The album, recorded in the back of a bus as Kid Rock and his band crisscrossed the country on tour, was infused by Uncle Kracker with blues and country styling.


He sings about his struggles and triumphs but does not consider any of the songs masterpieces and cannot even think of one he is particularly proud of. He has barely listened to the album, in fact. So is he maybe too mellow for his own good?

“The day I start over-thinking it is the day I quit having fun,” he replied. “I don’t care enough about it. I just love to do it and I do it and I keep it simple and that’s that.”

When “Double Wide” was first released last June, it fell out of the top 200 after just two weeks because the first single, “Yeah, Yeah, Yeah,” flopped.

Uncle Kracker considered quitting the business because he owns a tire shop and loves changing tires, but then Atlantic released “Follow Me” as a single and the album took off.

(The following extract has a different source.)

0.1812], ["Si", 1.0, 0.5, 0.2232], ["Si", 0.1667, 0.8333, 0.2232], ["Si", 0.0, 0.0, 0.2232], ["Si", 0.1667, 0.3333, 0.2232], ["Si", 0.3333, 0.6667, 0.2232], ["Si", 0.3333, 0.1667, 0.2232], ["Si", 0.5, 0.5, 0.2232], ["Si", 0.6667, 0.8333, 0.2232], ["Si", 0.5, 1.0, 0.2232], ["Si", 0.6667, 0.3333, 0.2232], ["Si", 0.8333, 0.6667, 0.2232], ["Si", 0.8333, 0.1667, 0.2232], ["C", 0.1667, 0.6667, 0.2372], ["C", 0.3333, 0.0, 0.2372], ["C", 0.1667, 0.1667, 0.2372], ["C", 0.3333, 0.5, 0.2372], ["C", 0.5, 0.8333, 0.2372], ["C", 0.5, 0.3333, 0.2372], ["C", 0.6667, 0.6667, 0.2372], ["C", 0.8333, 0.0, 0.2372], ["C", 0.6667, 0.1667, 0.2372], ["C", 0.8333, 0.5, 0.2372], ["C", 0.0, 0.8333, 0.2372], ["C", 0.0, 0.3333, 0.2372], ["H", 0.1667, 0.6667, 0.2609], ["H", 0.3333, 0.0, 0.2609], ["H", 0.1667, 0.1667, 0.2609], ["H", 0.3333, 0.5, 0.2609], ["H", 0.5, 0.8333, 0.2609], ["H", 0.5, 0.3333, 0.2609], ["H", 0.6667, 0.6667, 0.2609], ["H", 0.8333, 0.0, 0.2609], ["H", 0.6667, 0.1667, 0.2609], ["H", 0.8333, 0.5, 0.2609], ["H", 0.0, 0.8333, 0.2609], ["H", 0.0, 0.3333, 0.2609], ["Y", 0.8439, 0.3585, 0.9246], ["O", 0.9382, 0.8759, 0.751], ["O", 0.6501, 0.4234, 0.6913], ["Al", 0.0774, 0.5967, 0.7248], ["Al", 0.1845, 0.4847, 0.9455], ["Al", 0.9916, 0.5765, 0.797], ["Y", 0.6888, 0.8006, 0.7548], ["O", 0.2313, 0.7703, 0.726], ["O", 0.8714, 0.4186, 0.8162], ["O", 0.4188, 0.6367, 0.7552], ["Y", 0.0178, 0.1398, 0.9246], ["O", 0.7936, 0.0458, 0.9076], ["O", 0.635, 0.1496, 0.9181], ["O", 0.8188, 0.2883, 0.8754], ["Y", 0.6674, 0.6501, 0.682], ["O", 0.1462, 0.8232, 0.9643], ["O", 0.4624, 0.8269, 0.812], ["Y", 0.645, 0.3704, 0.8075], ["O", 0.3678, 0.2877, 0.6913], ["O", 0.1098, 0.0639, 0.8886], ["Al", 0.3819, 0.4598, 0.7712], ["Al", 0.8642, 0.0749, 0.8112], ["O", 0.997, 0.9949, 0.6435], ["Al", 0.0076, 0.8661, 0.7849], ["O", 0.7195, 0.4733, 0.9113], ["O", 0.2909, 0.4513, 0.8035], ["Al", 0.5034, 0.1821, 0.9404], ["Al", 0.1657, 0.6971, 0.8534], ["O", 0.5052, 0.8492, 0.9209], ["O", 0.7402, 0.0637, 0.8388], ["Al", 0.0204, 0.8759, 0.8809], ["O", 0.921, 0.9386, 0.8091], ["O", 0.7055, 0.3522, 0.7556], ["Al", 0.6755, 0.5569, 0.9409], ["O", 0.4593, 0.9742, 0.6414], ["Al", 0.317, 0.9978, 0.6614], ["O", 0.512, 0.9991, 0.8664], ["O", 0.0663, 0.3718, 0.9141], ["O", 0.166, 0.5182, 0.7012], ["O", 0.1505, 0.929, 0.6908], ["O", 0.5883, 0.5428, 0.8648], ["Y", 0.3473, 0.1218, 0.7826], ["Al", 0.654, 0.0071, 0.9401], ["O", 0.1617, 0.8537, 0.6415], ["O", 0.5979, 0.7938, 0.8675], ["O", 0.1646, 0.3267, 0.9637], ["O", 0.4691, 0.3639, 0.78], ["Al", 0.4899, 0.6889, 0.9393], ["O", 0.9019, 0.6847, 0.8015], ["O", 0.3331, 0.6462, 0.9656], ["O", 0.4339, 0.0016, 0.7524], ["O", 0.7693, 0.0412, 0.7773], ["O", 0.8314, 0.6665, 0.9646], ["Al", 0.5808, 0.391, 0.8835], ["Al", 0.0321, 0.9529, 0.7179], ["O", 0.2321, 0.0752, 0.7371], ["Al", 0.3047, 0.9602, 0.7225], ["O", 0.4489,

It re-entered the charts in January.

He claims to be unaffected by his fame. He is married to an old high school acquaintance, Melanie, and they have two daughters. Kid Rock was his best man.

He does not regret committing himself to one woman while his bandmates indulge in the usual rock ‘n’ roll hijinks. “I love being married. My wife and my kids, they keep me so close to the ground, it’s ridiculous… I’m fortunate that I met my wife when she was a waitress and I was hustling.”

Unwittingly paraphrasing a line from Joe Walsh’s paean to rock star excess, “Life’s Been Good,” he says he has stayed the same but his friends have changed.

He still drinks Miller beer and eats at his regular fast-food joints. But these days he sports rock star accessories like a diamond-studded Rolex watch and luxury auto when he turns up at his old haunts. The inlaid gold and diamonds in his teeth are also a nice touch.